→ EXERCISE OBJECTIVE
Scan the records for the word "Fermi". Copy each line that includes it.

Stored data:
hydroxylated monoclinic HfO$_{2}$(-111) surface (2.3 terminal OH/nm², 2.3 bridging OH/nm²), surface Hf atom (bonded to 6 O, and to O of the adsorbate; 1.8 Å below the adsorbate-free surface's top heavy atom; one of 2 alike) beside reacted CO2 (turned into CHO3 (with OH from the slab, on Hf)), coverage 0.76 per nm² by PBEsol ΔSCF on r²SCAN+rVV10 geometries (remark: its lab check passed, but had no case like this; other products may be lower; less sure for a transition metal in a compound) => XPS chemical shift of Hf 4f7/2 from the substrate component 0.11 eV
bare TiN(100), Hf atom (in Cl2Hf; bonded to 2 Cl, and to N of the surface) of the adsorbed product of the step HfCl3* → HfCl2* + Cl* (earlier: HfCl4 dissociates at its bond to Cl), coverage 0.86 per nm² by RPBE ΔSCF on r²SCAN+rVV10 geometries (remark: not checked against measurements; the product may have lower forms; less sure for a transition metal in a compound) => Hf 4f7/2 binding energy shift relative to Hf bonded to 4 Cl in gas-phase HfCl$_{4}$, with the work function of the adsorbate-free surface added -6.22 eV
bare Mo(110) surface, Hf atom (bonded to 4 N, and to Mo of the surface) of intact adsorbed Hf(NMe2)4, coverage 0.89 per nm² by PBEsol ΔSCF on r²SCAN+rVV10 geometries (remark: not checked against measurements; less sure for a transition metal in a compound) => core-level Hf 4f7/2 binding-energy shift (relative to Hf bonded to 4 N in gaseous Hf(NMe2)4, after adding the adsorbate-free surface's work function) -0.28 eV
silanol-terminated SiO$_{2}$ (α-cristobalite, (101) face) with 4.9 single ≡Si–OH sites per nm², Hf atom (in C6H18HfMgN3O; bonded to O and 3 N) of the adsorbed product of the step Mg-O-H* + Hf(NMe2)4 → Mg-O-Hf(NMe2)3* + HNMe2 (earlier: MgCp2 binds at O-H and loses Cp as CpH, then H2O replaces the grafted group's Cp with OH, releasing CpH), coverage 0.61 per nm² by r²SCAN ΔSCF on r²SCAN+rVV10 geometries (remark: not checked against measurements; the product may have lower forms; less sure for a transition metal in a compound) => BE(Hf 4f7/2) − BE(Hf 4f7/2, Hf bonded to 4 N in gaseous Hf(NMe2)4) 0.70 eV, initial-state part of the Hf 4f7/2 shift (relative to Hf bonded to 4 N in gaseous Hf(NMe2)4) 1.02 eV, final-state (screening) part of the Hf 4f7/2 shift (relative to Hf bonded to 4 N in gaseous Hf(NMe2)4) -0.32 eV
uncovered, distorted (100) face of TaN in its cubic phase, Hf atom (bonded to 3 N and 5 C, and to N of the surface) of intact adsorbed HfCp(NMe2)3, coverage 0.65 per nm² by PBEsol ΔSCF on r²SCAN+rVV10 geometries (remark: not checked against measurements; the thin slab distorts; the surface is metastable, as it has a lower form; the slab is probably too thin, so it may be 0.4 eV off; a bond of the surface opens; less sure for a transition metal in a compound) => core-level Hf 4f7/2 binding-energy shift (relative to Hf bonded to 3 N and 5 C in gaseous HfCp(NMe2)3, after adding the adsorbate-free surface's work function) -1.17 eV
(0001) face of beta-Si$_{3}$N$_{4}$ bearing 6.0 NH$_{2}$ and 6.0 NH species per square nanometre, Hf atom (in C9H17HfN2; bonded to 2 N and 5 C, and to N of the surface) of the adsorbed product of the step N-H* + HfCp(NMe2)3 → N-Hf(C5H5)(NMe2)2* + HNMe2, coverage 0.67 per nm² by r²SCAN ΔSCF on r²SCAN+rVV10 geometries (remark: not checked against measurements; the product may have lower forms; less sure for a transition metal in a compound) => Hf 4f7/2 CLS (reference: Hf coordinated to 3 N and 5 C in a free CpHf(NMe2)3 molecule) -0.67 eV, initial-state part of the Hf 4f7/2 shift (relative to Hf bonded to 3 N and 5 C in gaseous HfCp(NMe2)3) 0.14 eV, final-state (screening) part of the Hf 4f7/2 shift (relative to Hf bonded to 3 N and 5 C in gaseous HfCp(NMe2)3) -0.81 eV
gaseous hafnium tetrafluoride (HfF4), Hf atom (bonded to 4 F), isolated molecule by RPBE ΔSCF on r²SCAN+rVV10 geometries (remark: its lab check passed, but lacked some of these elements; less sure for a transition metal in a compound) => Hf 4f7/2 CLS relative to Hf coordinated to 4 Cl in an isolated HfCl$_{4}$ molecule 0.89 eV
bare W(110) surface, Hf atom (bonded to 4 N) of intact adsorbed Hf(NMe2)4, coverage 0.88 per nm² by PBEsol ΔSCF on r²SCAN+rVV10 geometries (remark: not checked against measurements; at best metastable, as a reacted form is lower; less sure for a transition metal in a compound) => core-level Hf 4f7/2 binding-energy shift (relative to Hf bonded to 4 N in gaseous Hf(NMe2)4, after adding the adsorbate-free surface's work function) -0.17 eV
hydroxylated α-Al2O3(0001), with 15.3 bridging OH per nm², Hf atom (bonded to 4 O, and to O of the surface) of intact adsorbed Hf(OEt)4, coverage 0.73 per nm² by r²SCAN ΔSCF on r²SCAN+rVV10 geometries (remark: not checked against measurements; less sure for a transition metal in a compound) => core-level Hf 4f7/2 binding-energy shift (relative to Hf bonded to 4 O in gaseous Hf(OEt)4) -0.49 eV, initial-state part of the Hf 4f7/2 shift (relative to Hf bonded to 4 O in gaseous Hf(OEt)4) 0.35 eV, final-state (screening) part of the Hf 4f7/2 shift (relative to Hf bonded to 4 O in gaseous Hf(OEt)4) -0.84 eV
clean RuAl(110), Hf atom (in Cl3Hf; bonded to 3 Cl, and to 2 Ru and Al of the surface) of reacted HfCl4 (split into Cl3Hf (on Al and Ru) and Cl (on Al and Ru)), coverage 1.00 per nm² by r²SCAN ΔSCF on r²SCAN+rVV10 geometries (remark: not checked against measurements; other products may be lower; less sure for a transition metal in a compound) => Hf 4f7/2 binding energy shift relative to Hf bonded to 4 Cl in gas-phase HfCl$_{4}$, with the work function of the adsorbate-free surface added -3.97 eV, initial-state (IS) shift of the Hf 4f7/2 core-electron binding energy from that of Hf attached to 4 Cl in gaseous HfCl$_{4}$, corrected by adding the adsorbate-free surface's work function -1.14 eV, core-hole relaxation component of the hafnium 4f7/2 binding energy shift relative to Hf bonded to 4 Cl in an isolated HfCl$_{4}$ molecule, vacuum-aligned by adding the work function of the adsorbate-free slab -2.83 eV
MgO(111) after surface hydroxylation, with 13.1 OH/nm² in bridging positions, Hf atom (in Cl3Hf; bonded to 3 Cl, and to 3 O of the surface) of the adsorbed product of the step O-H* + HfCl4 → O-HfCl3* + HCl, coverage 1.09 per nm² by HSE06 ΔSCF on r²SCAN+rVV10 geometries (remark: not checked against measurements; the product may have lower forms; less sure for a transition metal in a compound) => Hf 4f7/2 CLS relative to Hf coordinated to 4 Cl in an isolated HfCl$_{4}$ molecule -4.89 eV
bare Cu(111) surface, Hf atom (bonded to 2 Cl and 10 C) of intact adsorbed HfCp2Cl2, coverage 1.14 per nm² by PBEsol ΔSCF on r²SCAN+rVV10 geometries (remark: not checked against measurements; a charge-transfer final state, so the main line may lie higher; less sure for a transition metal in a compound) => core-level Hf 4f7/2 binding-energy shift (relative to Hf bonded to 2 Cl and 10 C in gaseous HfCp2Cl2, after adding the adsorbate-free surface's work function) -0.99 eV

We ran HSE on Ba3 O11 Te4 [P-1] and found that its computed direct band gap is 4.43 eV.
We ran r2SCAN+rVV10 on Al1 Ge7 Ti4 [I-4m2] and found that its elongation of the Wulff shape is 1, its flatness of the equilibrium crystal shape is 1.09, its surface area fraction of the dominant form on the equilibrium crystal shape is 32.6 %, its ⟨γ⟩_Wulff is 1.57 J/m2, its energy of formation for a particle 5 nanometres in size is -0.286 eV atom⁻¹ and its ECS sphericity is 0.95.
We ran r2SCAN0 on Bi1 Mg8 O32 Sc15 [R-3m] and found that its density is 3.92 g/cc and its formation energy with respect to competing phases is 77 meV per atom.
When Be1 Mg1 P4 Sn2(114) surface [I-4] is calculated with r²SCAN (remark: may be polar), the surface energy per unit area is 0.9 J/m2.
We ran RPBE on La1 Pd3 Se4(110) surface [Pm-3n] and found that its E_ad of C using RPBE is 3.23 eV.
When the (10-14) surface of α-NaAlO2 [R-3m] is calculated with r2SCAN+rVV10, the surface energy per unit area is 1.0 J/m2.
We ran r²SCAN on the (10-11) surface of Y3Pd2 [R-3] and found that its surface energy per unit area is 1.0 J/m2.
When GaF3 [R-3c] is calculated with r2SCAN+U, the computed direct band gap is 6.24 eV. As measured, it has a band gap of 9.8 eV.
We ran r²SCAN on interstitial C in Sc6N5 [C2/m] and found that its C binding energy (one added atom) is 1.30 eV, its excess volume of the cell with one added C atom over the pristine cell is 1.9 Å³ and its total magnetic moment of the cell with one extra C atom relative to the pristine cell is 0.00 μB.
When Cd1 Hf2 Rh3 [P4/mmm] is calculated with r²SCAN, the total magnetic moment per atom is 0.0 Bohr magnetons per atom.
We ran r²SCAN on the (112) surface of TaNb [Cmmm] and found that its surface energy per unit area is 2.6 J/m2.
We ran r2SCAN, against HSE06's band edges on a substitutional antimony impurity at the silicon site in ordered Cd0.5Zn0.5SiAs2 [I-4] and found that its position of the defect's donor level below E_CBM is 0.51 eV, its acceptor transition level relative to the valence band maximum is 1.58 eV and its depth ΔE of the deepest defect level from the closer of E_c and E_v is 0.51 eV.
We ran r2SCAN+rVV10 on Bi24NbSb7Te48 [P1] and found that its density is 7.05 g/cc, its formation energy with respect to competing phases is 66 meV per atom and its E_coh per atom is 2.78 eV atom⁻¹.
We ran r²SCAN on a sulfur interstitial in Ta4AlC3 MAX phase and found that its S binding energy (one added atom) is -0.71 eV, its excess volume of the cell with one added S atom over the pristine cell is 14.1 Å³ and its total magnetic moment of the cell with one extra S atom relative to the pristine cell is 0.00 μB.
When Li7 O6 Ta1 [P1] is calculated with HSE, the computed direct band gap is 6.35 eV.
When B1 C18 F15 O2 [P-1] is calculated with r2SCAN+rVV10, the ΔH_f is -0.9 eV atom⁻¹.
We ran r2SCANh on Bi1 Cd2 O6 Sb1 [R3] and found that its computed direct band gap is 3.62 eV, its computed band gap in the presence of spin-orbit coupling is 3.07 eV, its density is 7.91 g/cc and its formation energy with respect to competing phases is 29 meV per atom.
When BiIrO4 [P21/c] is calculated with r²SCAN, the V/N is 13 Å3/atom.
When NiAs-type vanadium phosphide is calculated with GGA-PBEsol, the total magnetic moment per atom is 0.0 Bohr magnetons per atom.
We ran HSE06+D3 on KLiTe [P4/nmm] and found that its total magnetic moment per atom is 0.0 Bohr magnetons per atom.
When C5H3NI2 [Fmm2] is calculated with r2SCAN+rVV10, the ΔH_f is 0.1 eV atom⁻¹.
When Gd3 O6 Y1 [Ia-3] (ion: O, by: vacancy, directions: 3) is calculated with a search for hops corrected in HSE06 (with a learned potential, which alone relaxed some or all structures) (remark: here with no correction for the supercell's size), the HSE06 hybrid-functional 3D percolation barrier for oxygen vacancy hopping is 0.88 eV.
We ran r2SCAN+rVV10 on Ag24 Fe1 P7 Te32 [P1] and found that its density is 6.24 g/cc, its formation energy with respect to competing phases is 108 meV per atom, its E_coh per atom is 2.87 eV atom⁻¹ and its density of states at the Fermi energy is 0.10 per eV per atom.
We ran G0W0 from r2SCAN on O18 Ra2 Ta4 Ti3 [P21/c] (start: r²SCAN) and found that its minimum over k of E_c(k) − E_v(k) in r2SCAN-based G0W0 is 4.95 eV and its energy difference between the lowest direct and fundamental quasiparticle gaps (G₀W₀, r²SCAN starting point) is 0.06 eV.
We ran r²SCAN on O4 Sn2 Ti1 [P42/mbc] and found that its ε_∞ (r2SCAN) is 6.42.
When o-silicon phosphide is calculated with HSE, the computed energy gap is 1.9 eV. Measurements on it find a band gap of 1.71 eV.
We ran a learned potential, on a structure that the potential relaxed and DFT didn't on As1 Tl1 [F-43m] and found that its mean atomic volume of the structure optimised with a machine-learned potential and not with DFT is 29.27 Å3/atom, its E_f (MLIP energy and geometry, not DFT-relaxed) is 0.096 eV atom⁻¹ and its ΔE_MLIP vs. competing phases (MLIP-relaxed, not DFT-relaxed) is 96 meV per atom.
We ran G0W0 from r2SCAN on Zn3Se2S [Cc] and found that its computed smallest vertical QP gap minus fundamental QP gap (G₀W₀ without e–h interaction) is 0.00 eV.
When the (11-23) surface of CdAl4As4S [R3m] is calculated with r²SCAN (remark: may be polar), the surface energy per unit area is 0.9 J/m2.
When a chlorine interstitial in magnesium dimolybdate [P21/c] is calculated with the study of a defect (r2SCAN, against HSE06's band edges), the defect formation energy at mid-gap under the most favorable growth conditions is 2.35 eV and the energy to form the interstitial from its elemental reservoir at a mid-gap Fermi level is 1.15 eV.
When silver plumbite [C2/c] is calculated with r2SCAN+rVV10, the V/N is 17 Å3/atom. In experiments on it, the volume is 17.34 Å³/atom (diffraction).
When SrPbO2 [P21/m] is calculated with r²SCAN, the V/N is 21 Å3/atom.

→ WRITTEN REPLY
We ran r2SCAN+rVV10 on Ag24 Fe1 P7 Te32 [P1] and found that its density is 6.24 g/cc, its formation energy with respect to competing phases is 108 meV per atom, its E_coh per atom is 2.87 eV atom⁻¹ and its density of states at the Fermi energy is 0.10 per eV per atom.
When a chlorine interstitial in magnesium dimolybdate [P21/c] is calculated with the study of a defect (r2SCAN, against HSE06's band edges), the defect formation energy at mid-gap under the most favorable growth conditions is 2.35 eV and the energy to form the interstitial from its elemental reservoir at a mid-gap Fermi level is 1.15 eV.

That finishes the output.